Besides the rez-de-chaussee, which is but little above the ground, there are two good stories all round the building, and even more in the towers. The dining-room and offices are below, and there is also a small oratory, or chapel, though I believe none of the family live there. The entrance to the principal apartments is opposite the gate, and there is also here an exterior door which communicates directly with the lawn, the ditch running behind the other wing, and in front of the gate only. The great staircase is quite good, being spacious, easy of ascent, and of marble, with a handsome iron railing. It was put there by the mother of Madame Lafayette, I believe, and the General told me, it was nearly the only thing of value that he found among the fixtures, on taking possession. It had escaped injury.

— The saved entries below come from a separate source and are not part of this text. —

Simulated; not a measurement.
{"material": "Pt₂Si on GaAs(110)", "family": "semiconductors under one contact", "design": {"semiconductor": "GaAs", "face": "(110)", "contact": "Pt2Si"}, "name": "Pt₂Si on GaAs(110)", "semiconductor": "GaAs", "semiconductor_face": "(110)", "contact": "Pt2Si", "contact_structure": "ThH₂ type", "contact_space_group": "I4/mmm", "spin": "none, so any magnetic order is left out", "terminating_element": null, "segregated_element": null, "method": "Periodic cells of alternating semiconductor and contact, each with two interfaces and its own orientation of the contact, which takes the strain. The learned potential PET-MAD chose each cell's endings and arrangement. Our DFT code then relaxed all but the semiconductor's middle in r²SCAN (PAW, 480 eV). A barrier joins r²SCAN's Fermi level to the bulk's HSE06 band edges through the electrostatic potential in that middle, with spin–orbit coupling in the valence edge. It and the interface energy are means of the cell's two interfaces. The interface energy is against the bulk semiconductor and the strained contact, whose strain energy is the learned potential's, at the chemical potentials given, which are in the middle of any range that is left free, and against the pure element for any added atoms. That with no reservoir has each cell at the potentials that favour it least, of those that the two crystals allow. A relaxation has settled once its forces are under 0.12 eV/Å and the next step promises under 0.03 eV, or once they 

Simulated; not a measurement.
{"formula": "Y2Pd", "space_group": "Pnma", "property": "Bader charges", "method": {"name": "r²SCAN, with Bader's analysis of the density", "program": "our DFT code", "known_error": "In our tests on over 100 crystals, our DFT code's and VASP's mean charges of an element differed by 0.01 e in the median, and by about 0.3 e at most, in perchlorates, where our DFT code's match a calculation with all the electrons."}, "notes": ["A Bader charge is not an oxidation state: in a salt it's usually smaller, and in an alloy it also counts how the atoms share the space.", "Our own script averages the atoms' charges, and gives any maximum of the density on a bond between two like atoms of a non-metal or metalloid to those atoms.", "Electrons between the atoms, as in an electride, count as an atom's unless the density has a maximum there."], "caution": "The crystal's structure or ground state is in some doubt; see the notes after the results.", "values": {"mean_charges_e": {"Y": 1.38, "Pd": -2.77}, "mean_basin_volumes_Å3": {"Y": 18.9, "Pd": 38.7}}, "structure": {"cell": {"a": 7.106, "b": 4.921, "c": 8.758}, "sites": [["Y", "4c", 0.0147, 0.25, 0.1689], ["Y", "4c", 0.1428, 0.25, 0.5837], ["Pd", "4c", 0.2408, 0.25, 0.9079]], "relaxed_in": "r²SCAN", "starting_structure": "a calculated one from the Open Quantum Materials Database"}, "ground_state": {"method": "r²SCAN", "program": "our DFT code", "energy_above_hull_meV_per_atom": 5, "magnetic_order": "none"}, "notes_on_the_results": {"notes": ["The remaining notes are on the crystal's structure and ground state.", "Learned potentials relaxed some other structures of this formula and put them higher, and DFT didn't calculate them, so one may still be lower."]}, "run_times": {"this_property": ["Our DFT code, r²SCAN single point with Bader charges (12 atoms, 280 k-points): 39 s on 4 vCPUs (AMD EPYC)."]}}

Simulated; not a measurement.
{"formula": "Ba3LaRu2O9", "space_group": "P6_3/mmc", "property": "dielectric response", "method": {"name": "r²SCAN finite displacements for the vibrations and the Born charges, by forces and Berry phases, and PBEsol+U (U = 3.5 eV on Ru) perturbation theory for the electronic permittivity, at 0 K, in its magnetic order and averaged over that order's domains", "program": "dft", "known_error": "In our tests on magnetic insulators, nearly all with a U, PBEsol's electronic permittivity on its own structures was typically 17% above the measured one (17 crystals, whose mean errors ran from 5 to 40%), and in CrN, where it stood in as it does here, both permittivities were about 35% above those of one measured film, but no tested crystal had a moment on a 4d or 5d metal."}, "notes": ["The indices and the reflectance, at normal incidence, hold well below the gap and above the vibrations, and the polarisability is by Clausius and Mossotti's relation. A single permittivity is a mean over directions, and the single index and the reflectance follow from the mean electronic permittivity. The principal indices are listed lowest first, and the birefringence is their spread.", "Tensors have x along a and y in the plane of a and b, and a Born tensor is that of the atom at its site's listed position, with a row for each direction of the field. An element's sites are numbered in the structure's order.", "The listed frequencies are harmonic, at Γ and transverse, with each degenerate set given once, and a negative one is imaginary. Stability away from Γ wasn't calculated.", "The remaining notes are on the crystal's structure and ground state.", "r²SCAN can choose the wrong magnetic order, or give one to a crystal that really has none."], "caution": "Some of these results are doubtful; see the notes after them.", "values": {"static_permittivity": null, "electronic_permittivity": 6.86, "ionic_permittivity": null, "refractive_index": 2.62, "principal_refractive_indices": [2.412, 2.412, 2.991], "birefringence": 0.579, "reflectance_below_the_gap": 0.2, "electronic_polarisability_Å3_per_formula_unit": 36.7, "static_permittivity_tensor": null, "electronic_permittivity_tensor": [[5.82, 0, 0], [0, 5.82, 0], [0, 0, 8.95]], "born_charges_e": [{"site": "Ba1", "mean": 2.47, "tensor": [[2.96, 0, 0], [0, 2.96, 0], [0, 0, 1.49]]}, {"site": "Ba2", "mean": 2.87, "tensor": [[3.0, 0, 0], [0, 3.0, 0], [0, 0, 2.63]]}, {"site": "La", "mean": 6.15, "tensor": [[5.25, 0, 0], [0, 5.25, 0], [0, 0, 7.94]]}, {"site": "Ru", "mean": 4.61, "tensor": [[4.37, 0, 0], [0, 4.37, 0], [0, 0, 5.08]]}, {"site": "O1", "mean": -2.2, "tensor": [[-1.61, 0, 0], [0, -3.04, 0], [0, 0, -1.96]]}, {"site": "O2", "mean": -2.83, "tensor": [[-1.64, 0, 0], [0, -3.68, -1.77], [0, -2.07, -3.16]]}], "infrared_active_frequencies_cm-1": [76, 89, 101, 101, 162, 175, 186, 271, 321, 344, 464, 494, 578, 629], "permittivity_that_each_adds": null, "other_optical_frequencies_cm-1": [-45, 51, 51, 52, 53, 53, 86, 86, 87, 93, 98, 101, 110, 122, 146, 147, 155, 155, 163, 237, 240, 243, 248, 276, 282, 296, 298, 302, 344, 349, 382, 393, 400, 401, 494, 503, 559, 571, 573, 574, 592, 736, 771, 778], "highest_polar_longitudinal_frequency_cm-1": 708}, "structure": {"cell": {"a": 5.959, "c": 15.134}, "sites": [["Ba", "2b", 0, 0, 0.25], ["Ba", "4f", "1/3", "2/3", 0.1121], ["La", "2a", 0, 0, 0], ["Ru", "4f", "1/3", "2/3", 0.6654], ["O", "6h", 0.5102, 0.0204, 0.25], ["O", "12k", 0.1777, 0.3554, 0.5965]], "relaxed_in": "r²SCAN", "starting_structure": "a calculated one from the Materials Project"}, "ground_state": {"method": "r²SCAN", "program": "dft", "energy_above_hull_meV_per_atom": 0, "magnetic_order": "antiferromagnetic"}, "notes_on_the_results": {"notes": ["Perturbation theory here doesn't take r²SCAN with spin, so the electronic permittivity is PBEsol+U's, on the same structure. HSE06 gave no electronic permittivity. One of its runs stopped before its end. So PBEsol stood in for HSE06, with a U of 3.5 eV on Ru. In our tests PBEsol+U's value was 8 to 34% above HSE06's in seven magnets, and 81% in one with a narrow gap, so it doesn't compare well with another crystal's in HSE06.", "The static permittivity is too unsure to count as a result. A vibration at Γ is imaginary, at 45i cm⁻¹, so in r²SCAN the crystal would distort, unless zero-point motion or heat holds it. The ions' response holds only at a minimum. Moving the atoms along the vibration at 45i cm⁻¹ would lower the space group to P6_3/m. As calculated, the static permittivity would be 25.0 in the plane of a and b and 28.5 along c, with a mean of 26.2.", "The lowest optical vibration's kinetic energy is 100% O, and the highest one's 95% O.", "By site, the lowest vibration's kinetic energy is 72% O2 and 28% O1.", "With so narrow a gap the electronic permittivity can be far off.", "Whether it has a gap depends on its magnetic state, since it is a metal in at least one other that was tried.", "The structure's symmetry forbids piezoelectricity.", "For comparison, the crystal was relaxed again and calculated wholly in PBEsol, with a U of 3.5 eV on Ru. Its volume there is 2.0% smaller. That gives a mean electronic permittivity of 6.90 and no firm static one, with the lowest vibration at 60i cm⁻¹. That relaxation, and any run in PBEsol with phonons or Berry phases, count in this record's times, but not in its values.", "The remaining notes are on the crystal's structure and ground state.", "Without a U, the gap in r²SCAN of a compound with moments on an open d shell can be several times too narrow.", "The ground state leaves out spin–orbit coupling, which is strong on Ru, and can change or remove the moments, and with them the order and any gap."]}, "run_times": {"this_property": ["r²SCAN finite-difference Γ-point phonons with their ground state (60 atoms, 40 k-points, spin-polarised): 4.7 h on 16 vCPUs (AMD EPYC).", "r²SCAN single point with Berry-phase polarisation, 31 runs (60 atoms, 84 k-points, spin-polarised): 8.2 to 23 min each on 32 vCPUs (AMD EPYC), summing to 8.2 h.", "HSE06 single point (60 atoms, 12 k-points, spin-polarised): 2.3 min on 16 vCPUs (AMD EPYC).", "HSE06 DFPT permittivity and Born charges with their ground state, unfinished (60 atoms, 12 k-points, spin-polarised): 10 h on 32 vCPUs (AMD EPYC).", "PBEsol+U single point, 4 runs (60 atoms, spin-polarised): from 21 s (12 k-points) to 45 s (48 k-points) on 16 vCPUs (AMD EPYC), summing to 2.3 min.", "PBEsol+U single point with band energies, 4 runs (60 atoms, spin-polarised): from 45 s (48 k-points, bands at 8 k-points) to 1.9 min (40 k-points, bands at 53 k-points) on 16 vCPUs (AMD EPYC), summing to 5.2 min.", "PBEsol+U DFPT permittivity and Born charges with their ground state (60 atoms, 30 k-points, 96-point k-mesh for the field's response in a reduced basis, spin-polarised): 41 min on 32 vCPUs (Intel Xeon).", "PBEsol+U relaxation (60 atoms, 24 k-points, spin-polarised, 7 steps): 48 s on 16 vCPUs (AMD EPYC).", "PBEsol+U DFPT Γ-point phonons, permittivity and Born charges with their ground state (60 atoms, 30 k-points, 96-point k-mesh for the field's response in a reduced basis, spin-polarised): 6.7 h on 32 vCPUs (Intel Xeon).", "Together these used 897 vCPU-hours."]}}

I should think the length of the house on the side of the square which contains the staircase might be ninety feet, including the tower at the end, and the tower at the angle; and perhaps the side which contains the offices may be even a little longer; though this will also include the same tower in the same angle, as well as the one at the opposite corner; while the side in which is the gateway can scarcely exceed sixty feet. If my estimates, which are merely made by the eye, are correct, including the towers, this would give an outside wall of two hundred and fifty feet, in circuit. Like most French buildings, the depth is comparatively much less. I question if the outer drawing-room is more than eighteen feet wide, though it is near thirty long. This room has windows on the court and on the lawn, and is the first apartment one enters after ascending the stairs. It communicates with the inner drawing-room, which is in the end tower of this side of the chateau, is quite round, of course, and may be twenty feet in diameter.
The General's apartments are on the second floor. They consist of his bed-room, a large cabinet, and the library. The latter is in the tower at the angle, on the side of the staircase. It is circular, and from its windows overlooks the moat, which is beautifully shaded by willows and other trees. It contains a respectable collection of books, besides divers curiosities.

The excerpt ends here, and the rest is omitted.